Spotify patches its desktop app after writing gigabytes of junk data onto storage drives

Very recently, it was found by reporters of Ars Technica that music-streaming service Spotify was writing massive sizes of data into users' computers. The program was seen writing 10 GB an hour, and peculiarly, this happened even when Spotify was idle, and not storing any songs onto the device.

The problem affected those using the app on Windows, Mac, or Linux. This was a big issue when it comes to users' storage drives, particularly those on solid state drives. Writing hundreds of gigabytes of data continuously every day for a long time could shorten the drive's lifespan. According to Ars, Spotify wrote and rewrote up to 700 GB of data in only a day, potentially putting the SSD's health in danger.

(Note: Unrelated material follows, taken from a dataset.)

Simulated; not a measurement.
{"formula": "SrEuCu2S2F2", "space_group": "P4mm", "property": "relaxed structure and formation energy", "method": {"name": "r²SCAN", "program": "dft", "known_error": "On compounds other than oxides and halides in our tests, it missed measured formation enthalpies by 0.06 eV per atom and volumes by 1.6% on average. Its competing phases and elements may have used any of our builds. Put on one zero, their energies agreed within 0.13 meV per atom in nine of ten, but about one magnetic run in fifty ended in another state."}, "notes": ["A learned potential took the relaxation's first steps, and DFT finished it. No distortion of lower symmetry was looked for, except any that an order of spins or orbitals brings, so the crystal may be unstable against one.", "The hull is built from a list of measured and predicted phases of these elements, in the same method. Most of those were relaxed by a learned potential and then loosely by DFT, which in a few left the potential's cell as it was.", "In our tests the cohesive energies of 22 transition metals missed by 0.4 eV per atom on average, and a compound carries its elements' errors in proportion.", "A label such as S1 counts that element's sites, in the structure's order.", "Our list of phases has no other structure of this formula, so none was compared.", "r²SCAN can make the volume of a compound of divalent Eu 5% too small.", "r²SCAN can choose the wrong magnetic order, or give one to a crystal that really has none."], "caution": "Some of these results are doubtful; see the notes after them.", "values": {"formation_energy_eV_per_atom": -2.281, "energy_above_hull_meV_per_atom": 38, "cohesive_energy_eV_per_atom": 4.71, "band_gap_eV": 0.43, "gap_is_direct": false, "least_direct_gap_eV": 0.5, "density_g_per_cm3": 5.88, "volume_Å3_per_atom": 16.55, "magnetic_order": "ferromagnetic", "kind_of_order_is_decided_in_this_method": false, "net_moment_μB_per_formula_unit": 7.0, "dimensions_of_bonding": 3, "is_polar": true, "nearest_neighbours_Å": {"Cu–S": 2.4, "Sr–F": 2.45, "Eu–F": 2.47}, "neighbours": {"Sr": "4 F at 2.45 Å and 4 S at 3.14 Å", "Eu": "4 F at 2.47 Å, 4 S at 3.09 Å and 4 Cu at 3.40 Å", "Cu": "4 S (2 at 2.40 and 2 at 2.41 Å), 4 Cu at 2.77 Å and 2 Eu at 3.40 Å [CuS₄ tetrahedron]", "S1": "4 Cu at 2.40 Å and 4 Eu at 3.09 Å", "S2": "4 Cu at 2.41 Å and 4 Sr at 3.14 Å", "F": "2 Sr at 2.45 Å and 2 Eu at 2.47 Å"}, "shortest_distances_of_other_pairs_Å": {"Sr–Cu": 3.49, "Sr–Sr": 3.92, "Eu–Eu": 3.92}, "lowest_mixture_of_other_formulas": [{"formula": "SrF2", "space_group": "Fm-3m", "share_of_atoms": 0.375, "formation_energy_eV_per_atom": -4.24, "structure_is_from": "the Materials Project"}, {"formula": "Eu2CuS3", "space_group": "Pnma", "share_of_atoms": 0.375, "formation_energy_eV_per_atom": -1.831, "structure_is_by_analogy": true}, {"formula": "Cu3S2", "space_group": "P-42_1m", "share_of_atoms": 0.156, "formation_energy_eV_per_atom": -0.267, "structure_is_by_analogy": true}, {"formula": "Cu", "share_of_atoms": 0.094}], "energy_above_that_mixture_meV_per_atom": 38}, "structure": {"cell": {"a": 3.916, "c": 8.632}, "sites": [["Sr", "1a", 0, 0, 0], ["Eu", "1b", 0.5, 0.5, 0.3441], ["Cu", "2c", 0.5, 0, 0.6655], ["S", "1a", 0, 0, 0.5039], ["S", "1b", 0.5, 0.5, 0.8285], ["F", "2c", 0.5, 0, 0.1704]], "relaxed_in": "r²SCAN", "before_relaxation": {"source": "a calculated one from the Open Quantum Materials Database", "space_group": "P4mm", "cell": {"a": 3.887, "c": 8.45}, "sites": [["Sr", "1a", 0, 0, 0], ["Eu", "1b", 0.5, 0.5, 0.338], ["Cu", "2c", 0.5, 0, 0.6627], ["S", "1a", 0, 0, 0.5007], ["S", "1b", 0.5, 0.5, 0.835], ["F", "2c", 0.5, 0, 0.1798]]}}, "notes_on_the_results": {"notes": ["Through its 4 S and 4 F, Sr shares faces with 4 Sr, edges with 4 Eu and 4 Cu, and corners with 4 Sr and 8 Cu. Through its 4 S and 4 F, Eu shares faces with 4 Eu, edges with 4 Sr and 4 Cu, and corners with 4 Eu and 8 Cu. Through its 4 S, Cu shares edges with 2 Sr, 2 Eu and 4 Cu, and corners with 4 Sr, 4 Eu and 4 Cu (Cu–S–Cu 109°).", "The formation energy is relative to fcc Sr (ferromagnetic in r²SCAN, unlike the real metal; the moments lower that metal by about 8 meV per Sr atom), distorted bcc Eu (antiferromagnetic in r²SCAN), fcc Cu, orthorhombic S₈ and F₂ molecules.", "The magnetic order is undecided, since the lowest states are too close to rank with confidence.", "The gap depends on the order: in r²SCAN and on the same k-points, another state, with opposed spins and no net moment, has a gap that is 0.08 eV wider.", "The band gap is indirect, from A to Γ. Both edges of the gap belong to the majority spin. The least direct gap within one spin lies at Γ. r²SCAN puts europium's filled 4f states too high, so the real gap may be much wider than r²SCAN's."]}, "run_times": {"relaxation_and_ground_state": ["The learned potential PET-OMat, first guess at the structure, which DFT may not use (8 atoms): 12 s on 4 vCPUs (AMD EPYC).", "r²SCAN single point, 13 runs (spin-polarised): from 17 s (8 atoms, 100 k-points, light settings) to 60 s (8 atoms, 512 k-points) on 4 vCPUs (Intel Xeon), summing to 7.7 min.", "r²SCAN single point (16 atoms, 196 k-points, spin-polarised): 12 s on 16 vCPUs (AMD EPYC).", "r²SCAN relaxation (8 atoms, 144 k-points, spin-polarised, 5 steps): 67 s on 4 vCPUs (Intel Xeon).", "r²SCAN single point with band energies (8 atoms, 392 k-points, bands at 94 k-points, spin-polarised): 15 s on 16 vCPUs (AMD EPYC).", "r²SCAN single point with band energies (8 atoms, 392 k-points, bands at 6 k-points, spin-polarised): 36 s on 4 vCPUs (Intel Xeon).", "Together these used 46 vCPU-minutes."]}}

The problem was initially discovered back in June, when a number of users noticed the unusual behavior of the Spotify app. One user, going by the name 'koutasn', shared his experience:

I checked the I/O write data with the S.M.A.R.T data on my drive and it wrote 28.305.469.806 Bytes of data in about 2 and a half hours, I've also noticed that it only writes the data when playing music, still completely unacceptable.

I just reinstalled and tested again, and got it to use 1GB in 17 minutes. (and according to S.M.A.R.T that was indeed written to my SSD) and another one using 320MB in 4-5 minutes.

Furthermore, he sees that the problem is with Spotify trying to cache every song that it plays, but still doesn't understand how the app ate up 28 GB of data while playing one song on auto replay.

"This is a *major* bug that currently affects thousands of users," Spotify user Paul Miller told Ars Technica. "If for example, Castrol Oil lowered your engine's life expectancy by five to 10 years, I imagine most users would want to know, and that fact *should* be reported on."

Spotify has taken notice of the problem at hand, and has since then patched the problem. "We've seen some questions in our community around the amount of written data using the Spotify client on desktop," a statement from the company reads. "These have been reviewed and any potential concerns have now been addressed in version 1.0.42, currently rolling out to all users."

The update will not be immediately available to everyone, with the company stating that it will be available within the next few days. Once it is available, it will be automatically installed the next time users run Spotify.

Just over a month ago, Spotify was seen serving malware to its desktop users through its advertisements. It affected not only Windows computers, but also those on Mac and Linux.